The main reason why Python is so big is because XKCD and the hacker manifesto shilled it

The main reason why Python is so big is because XKCD and the hacker manifesto shilled it.

It's not a terrible language, but I feel that it has been evangelized to ridiculous levels in some circles.

The actual language is a somewhat mid-tier scripting language that comes with a few good-ish parts and a few bad-ish parts. It can be reasonably expressive for the things it was designed for, or horribly verbose for the things that it wasn't designed for. It has its uses but it doesn't deserve the ridiculous cult status that it has.

Yeah, probably.

No python is popular because it's easy and easier to import a library to do something.

how is typing import math significantly harder than typing #include "math"?

Name a mainstream language newer than 1990 where this is hard.

python is popular because it enforces good coding style and is a fairly simple language to pick up, which makes it great for writing things quickly and in teams. also see: go

I have seen some fucking awful python though

You're right, OP
/thread

It doesn't enforce good coding style and it isn't a fairly simple language to pick up at this point.

python (2.7) is beautiful and easy to learn/write.

there's also libs to make the critical parts of your code very fast (like theano).

and it's pretty mature with a decently sized ecosystem!

The first point is very subjective. The other two (mature, strong library ecosystem) are the real strength of python at this point.

With that said, many of the machine learning and scientific libraries for Python are a very good example of it being shoehorned for something it wasn't intended for. It only just recently got a matrix multiplication operator, and it looks godawful (@).

Python is probably the best entry language from Scratch to C.

When people saw Python run entire infastructures, it became more than a pretty language.

sepples

That is exactly why I said newer than 1990. Having easier imports than a systems programming language from 1983 that was designed to be compatible with header files in a systems programming language from 1973 is not an achievement.

sepples17: electric boogaloo is newer than 1990
and barely has anything to do with C anymore aside from being backward compatible

Python is the american english of programming languages

it is popular because it is easy to write new stuff in, plenty of available libraries for most things, and pretty straightforward to learn/read.

spotted the idiot

python is hot garbage and slow as fuck

It's convenient to slap together scripts that perform reasonably well.

It also has some good libraries for data and ML shit, which is all the rage and the only real alternative you had there previously was R.

Most of the people I see using python do data and ML shit, go figure.

It is really just the new perl.
Perl used to be really popular because of CPAN, now python is the one with heaps of packages.

It isn't a perfect language, but it's "good enough". HN and the like can jerk off on how smart they are for using haskell, but for most people they just want to get shit done.

Well yeah, don't implement an x265 decoder in python. It's good for almost anything else though.

I don't think those are the main reasons. Mainly because I have never heard of the hacker manifesto or an XKCD about python.

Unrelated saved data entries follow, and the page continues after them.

monoclinic SrCa4Se5 (space group C2/m, no. 12), T = 300 K
functional: ML-DFT (r2SCAN)
lattice thermal conductivity along the c axis: 7.4 W/(m K)

melanothallite (Cu2OCl2), T = 300 K
functional: ML-DFT (r2SCAN)
lattice thermal conductivity along the c axis: 3.13 W/(m K)

orthorhombic BaEr2S4 (space group Pnma, no. 62), T = 300 K
functional: ML-r2SCAN+rVV10
lattice thermal conductivity along the c axis: 3.07 W/(m K)

K2SnTe5 (space group I4/mcm), at 300 K
functional: ML-r2SCAN+rVV10
lattice thermal conductivity along the c axis: 0.93 W/(m K)

rhombohedral MgCdS2 (space group R3m, no. 160), T = 300 K
functional: ML-r2SCAN+rVV10
lattice thermal conductivity along the c axis: 9.1 W/(m K)

CuMg2(VO4)2 (space group P-1), at 300 K
functional: ML-DFT (r2SCAN)
lattice thermal conductivity along the c axis: 7.5 W/(m K)

double perovskite Sr2CdWO6 (space group P21/c, no. 14), T = 300 K
functional: ML-DFT (r2SCAN)
lattice thermal conductivity along the c axis: 2.70 W/(m K)

monoclinic TiZr3O8 (space group P2/c, no. 13), T = 300 K
functional: ML-DFT (r2SCAN)
lattice thermal conductivity along the c axis: 4.9 W/(m K)

hexagonal Ra2GeCl3OF3 (space group P63mc, no. 186), T = 300 K
functional: ML-DFT (r2SCAN)
lattice thermal conductivity along the c axis: 1.13 W/(m K)

monoclinic Mg2CaCuMn2F14 (space group C2/c, no. 15), T = 300 K
functional: ML-r2SCAN+U
lattice thermal conductivity along the c axis: 2.20 W/(m K)

orthorhombic AcSbS3 (space group P212121, no. 19), T = 300 K
functional: ML-r2SCAN+rVV10
lattice thermal conductivity along the c axis: 0.86 W/(m K)

orthorhombic Al5Sb2PSe3 (space group Pmm2, no. 25), T = 300 K
functional: ML-DFT (r2SCAN)
lattice thermal conductivity along the c axis: 8.7 W/(m K)

tetragonal TbSc4CrSi2Te2O8 (space group I41/amd, no. 141), T = 300 K
functional: ML-DFT (r2SCAN)
lattice thermal conductivity along the c axis: 2.27 W/(m K)

monoclinic Cs2S2O8 (space group P21/c, no. 14), T = 300 K
functional: ML-DFT (r2SCAN)
lattice thermal conductivity along the c axis: 0.51 W/(m K)

rhombohedral In2Si3P4IrRu (space group R-3, no. 148), T = 300 K
functional: ML-DFT (r2SCAN)
lattice thermal conductivity along the c axis: 8.9 W/(m K)

TiSn2O6 (space group P42/mnm), at 300 K
functional: ML-DFT (r2SCAN)
lattice thermal conductivity along the c axis: 21.1 W/(m K)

>Using python for resource-intensive tasks

Defend this, Pytards:
$ time bash

>hurdur let me import a library TO FUCKING PRINT TO STDOUT

python vs C/C++ is like comparing legos to steel I-beams

Python is literally the WORST modern scripting language. Take for instance Perl 6, or even Lua, they are both much elegant and sound, designed by people how actually knew what they were doing. Guido van Rossum is probably one of the worst language designers in history, it's amazing how popular python is...

You're welcome

Don't need to defend, it's not really a problem?

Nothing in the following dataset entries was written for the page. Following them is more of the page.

ML estimates for real and hypothetical materials (not simulated directly)

- La3Mg4Ga4 (Immm): ML-r2SCAN rigidity modulus 38.5 GPa
- SrSn(PO4)2(10-10) surface (P-3), from the bulk band edges: ML-r2SCAN ionization potential 8.91 eV
- lithium aluminium sulfate (LiAl(SO4)2) (C2/m): ML-HSE06 predicted electronic band gap 7.95 eV
- Ti2P5RhPb2O20 (C2/c): ML-r2SCAN electron effective mass 8.6 m₀
- KTa0.25Sb0.75O3/CaSn0.5Ge0.5O3 heterojunction (substrate: LSAT(001)): an ML model of a dielectric-dependent hybrid with spin–orbit coupling (remark: this method failed a lab check) conduction band offset (second layer relative to the first layer) 1.25 eV
- Co(0001)/CuAlO2(01−12) (delafossite type) stack: ML-r²SCAN+rVV10 (remark: this method failed a lab check) interfacial cleavage energy 1.45 J m⁻²
- HfTaGa3O9 (P-43m), W on Ta's site: ML-r²SCAN with HSE06 band edges (remark: further charges may be stable) transition level ε(+/0) measured from the VBM 3.76 eV
- NaTi2O3 (P-3m1): ML-r2SCAN predicted electronic band gap 0.00 eV
- zinc(II) oxide (ZnO) (Fm-3m), migration of the Zn vacancy, ion charge: 2, path: the easiest: ML-r²SCAN on a learned potential's paths E_mig 0.87 eV
- InGaAs (In content 37.5%)/InP heterojunction (substrate: GaP0.3125Sb0.6875(001)): ML-HSE06 with spin–orbit coupling (remark: this method failed a lab check) valence band offset (first layer relative to the second layer) 0.48 eV
- CsAs4O6Cl (P6/mmm): ML-r²SCAN and r²SCAN+rVV10 optical dielectric constant 3.56
- amorphous Si50P22Te16Sr12 oxide: ML-r²SCAN+rVV10 (remark: a learned potential made the glass) formation energy E_f -2.56 eV per atom
- In0.3125Ga0.6875As0.5625Sb0.4375/Al0.25Ga0.75As0.625Sb0.375 on AlAs0.0625Sb0.9375(110): ML-HSE06 with spin–orbit coupling (remark: this method failed a lab check) conduction band offset (second layer relative to the first layer) 0.16 eV
- F-43m NdPdBi(110) on P63/mmc Cd(10-10): ML-r²SCAN+rVV10 (remark: this method failed a lab check) work of separation (WoS) 1.43 J m⁻²
- PtTe on GaN(0001): ML-r2SCAN interface energy E_int 1.25 J m⁻²
- Sr2Cl3F13 (P-1), (100) surface: ML-r2SCAN ionization potential 8.18 eV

I think you're referring to php and rasmus. Python is actually well designed.

>it's not really a problem?
While Python is starting up, other programs in superior languages have already finished.

OK then don't use Python for command line processing. For web/gui development 50ms start up is not noticeable. It's only a problem if it starts being as slow as java.

this

>python is popular because it enforces good coding style and is a fairly simple language to pick up, which makes it great for writing things quickly and in teams.

There are other languages that are easy to pick up and allow rapid development, such as Javascript.

Competent development teams already have their own coding standards.

Teamwork has nothing to do with the language chosen.

Only reason Python is popular is because it fits with the philosophy of Leftists.

>For web/gui
I should have known I was talking to a webdev faggot who's never produced a worthwhile line of code in his life.

No, Python is the short bus of programming languages.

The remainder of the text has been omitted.